With the election a week away, among the most discussed measures in California are Prop. 4 and 8.
Prop. 4 calls for unemancipated minors who want an abortion to notify their parents, legal guardian or family member.
‘It would amend the Constitution, take away women’s right to access safe, legal, confidential abortion’hellip; It overturns Roe v. Wade,’ said Olivia Ortiz, campus organizer at CSUN for the Feminist Majority Foundation. ‘It doesn’t protect teens in negative homes.’
The FMF is a political non- profit organization which, according to the mission statement, promotes equality for women and men, non-violence, reproductive health, peace, social justice and economic development and to enhance feminist participation in public policy.’
‘It began 21 years ago with students on the UCLA campus fighting Prop. 209,’ said Ortiz. Prop. 209 was a measure that sought to make Affirmative action illegal.
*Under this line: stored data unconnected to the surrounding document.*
{"formula": "orthorhombic In2PAs (0 1 0) surface", "sg": "Pmn2_1", "case": "17.0-Å-thick slab", "xc": "HSE06", "electron affinity χ [eV]": 4.01}
{"formula": "CsCdAs", "case": "(100) film, about 9 Å thick (on the ordered crystal's own axes), with P for the outermost As", "xc": "HISS", "electron affinity χ [eV]": 1.95}
{"formula": "tetragonal MgCuP (0 0 1) surface", "sg": "P4/nmm", "case": "12.2-Å-thick slab", "xc": "PBEsol", "electron affinity χ [eV]": 2.81}
{"formula": "rhombohedral Cd4ZnSe5 (11-20) surface", "sg": "R3m", "case": "8.5-Å-thick slab", "xc": "r2SCAN", "electron affinity χ [eV]": 4.14}
{"formula": "rhombohedral YInSe2 (11-20) surface", "sg": "R3m", "case": "8.1-Å-thick slab", "xc": "HSE06", "electron affinity χ [eV]": 2.74}
{"formula": "MnBiO4", "sg": "I41/amd", "case": "(110) surface, 5.1 Å film", "xc": "r2SCAN+rVV10", "electron affinity χ [eV]": 5.45}
{"formula": "monoclinic Ge2Si3 (0 0 1) surface", "sg": "C2/c", "case": "H-passivated thin film, t = 6.2 Å", "xc": "PBEsol", "electron affinity χ [eV]": 3.19}
{"formula": "monoclinic KGaSe2 (0 0 1) surface", "sg": "C2/c", "case": "10.7-Å-thick slab", "xc": "r2SCAN", "electron affinity χ [eV]": 2.58}
{"formula": "FrRhF6", "sg": "R-3", "case": "(11-20) surface, 12.0 Å film", "xc": "r2SCAN", "electron affinity χ [eV]": 7.49}
{"formula": "orthorhombic Ca2VO4 (0 1 0) surface", "sg": "Pbam", "case": "13.7-Å-thick slab", "xc": "HSEsol", "electron affinity χ [eV]": 1.16}
{"formula": "BaMnP2Se8", "sg": "P-3", "case": "(10-10) surface, 10.5 Å film", "xc": "WC", "electron affinity χ [eV]": 5.37}
{"formula": "rhombohedral LiSnBr3 (11-20) surface", "sg": "R3c", "case": "10.8-Å-thick slab", "xc": "HISS", "electron affinity χ [eV]": 3.47}
{"formula": "tetragonal In3Ga2P5 (1 0 0) surface", "sg": "I-4m2", "case": "4.0-Å-thick slab", "xc": "HSE06", "electron affinity χ [eV]": 3.53}
{"formula": "TiSn4S5Se5", "case": "neutral S antisite on the Se site (site 5 of 5) in a sheet, supercell size: 30 atoms", "xc": "PBEsol", "remark": "doubtful: it relaxed to a cell whose proportions differ from the given one's by over 8%", "electron affinity χ [eV]": 5.72}
{"formula": "hexagonal NaO (11-20) surface", "sg": "P6_3/mmc", "case": "5.5-Å-thick slab", "xc": "PBEsol", "electron affinity χ [eV]": 1.53}
{"formula": "cation-ordered orthorhombic ZnTiN2 (0 1 0) surface", "case": "13.0-Å-thick slab", "xc": "HSE06", "electron affinity χ [eV]": 2.14}
{"formula": "KZnP", "case": "(11-20)-oriented film, thickness of about 8 Å, with substitution of the outermost K by Cs", "xc": "HSE06", "electron affinity χ [eV]": 1.44}
{"formula": "rhombohedral Cd3Hg2SeTe4 (11-20) surface", "sg": "R3m", "case": "9.1-Å-thick slab", "xc": "BEEF-vdW", "electron affinity χ [eV]": 4.39}
{"formula": "tetragonal LaZnPO (1 0 0) surface", "sg": "P4/nmm", "case": "8.0-Å-thick slab", "xc": "r2SCAN+rVV10", "electron affinity χ [eV]": 2.54}
{"formula": "rhombohedral KTlI2 (11-20) surface", "sg": "R-3m", "case": "12.3-Å-thick slab", "xc": "HSE06", "electron affinity χ [eV]": 2.13}
{"formula": "ZrO2", "case": "(110) film, about 7 Å thick, with Hf for the outermost Zr", "xc": "WC", "electron affinity χ [eV]": 2.77}
{"formula": "trigonal NaLi2LaP2 (10-10) surface", "sg": "P-3m1", "case": "11.1-Å-thick slab", "xc": "PBEsol", "electron affinity χ [eV]": 3.32}
{"formula": "Al5P4Sb", "sg": "I-4", "case": "(100) surface, 17.7 Å film", "xc": "rev-vdW-DF2", "electron affinity χ [eV]": 4.47}
{"formula": "orthorhombic PbCd3Se2Te2 (0 1 0) surface", "sg": "Amm2", "case": "10.1-Å-thick slab", "xc": "r2SCAN", "electron affinity χ [eV]": 3.51}
{"formula": "rhombohedral MgLa2VO6 (11-20) surface", "sg": "R-3", "case": "8.3-Å-thick slab", "xc": "HISS", "remark": "doubtful: this k-mesh is coarse for a metal", "electron affinity χ [eV]": 2.71}
{"formula": "LiO2", "sg": "Pa-3", "case": "(001) surface, 9.6 Å film", "xc": "r2SCAN", "electron affinity χ [eV]": 4.71}
{"formula": "monoclinic ZrSnSe4", "sg": "P2_1/m", "case": "freestanding sheet, 1 ML", "xc": "r2SCAN+rVV10", "electron affinity χ [eV]": 5.23}
{"formula": "rhombohedral MgTiN2 (11-20) surface", "sg": "R-3m", "case": "13.5-Å-thick slab", "xc": "LDA", "electron affinity χ [eV]": 3.78}
{"formula": "rhombohedral CsO3Br (11-20) surface", "sg": "R3m", "case": "16.1-Å-thick slab", "xc": "HSE06", "electron affinity χ [eV]": 1.35}
{"formula": "LaZrSbO6", "sg": "P312", "case": "(11-20) surface, 10.8 Å film", "xc": "HSE06", "electron affinity χ [eV]": 3.23}
{"formula": "BaMgS2", "case": "(001) film, about 9 Å thick (on the ordered crystal's own axes), with Pb for the outermost Ba", "xc": "PBEsol", "electron affinity χ [eV]": 3.84}
{"formula": "monoclinic Cd3Zn3S4Se2 (1 0 0) surface", "sg": "C2", "case": "12.1-Å-thick slab", "xc": "r2SCAN+SOC", "electron affinity χ [eV]": 4.02}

Currently the FMF is trying to mobilize students at CSUN, to remind students and let them know about Props. 4 and 8.
Prop. 8 is a measure that would make same sex marriage in California illegal. If passed the state constitution will only recognize marriages as between a man and a woman. If passed, would take away the right to same-sex marriage in California, said Emily Pudalov, an assistant at FMF. ‘It singles out one group of people for discrimination,’ said’ Ortiz.
In preparation for election day, the campus’ FMF-affiliated organizations and university organizers have been putting together voter registration events, tabling, and working side by side with LGBTA groups. They are organizing election day awareness campaigns where volunteers will hold up signs on Nov. 4.
The campus organizers are made up of volunteers which participate in rallies, demonstrations and other events for legal and women’s rights. One of the affiliations of the FMF are the Women’s Research and Resource Center, which is also currently helping raise awareness on Props. 4 and 8.’ The center advocates awareness of social change, rape, domestic violence and eating disorders, said June Kwon, WRRC member.
Stephanie Montes, assistant director at the WRRC, said the group distributed flyers on Magnolia Walk to students in order to provide information about the propositions on the ballot.
‘We are registering people to vote, letting them know the pros and cons of (both propositions),’ said Kwon.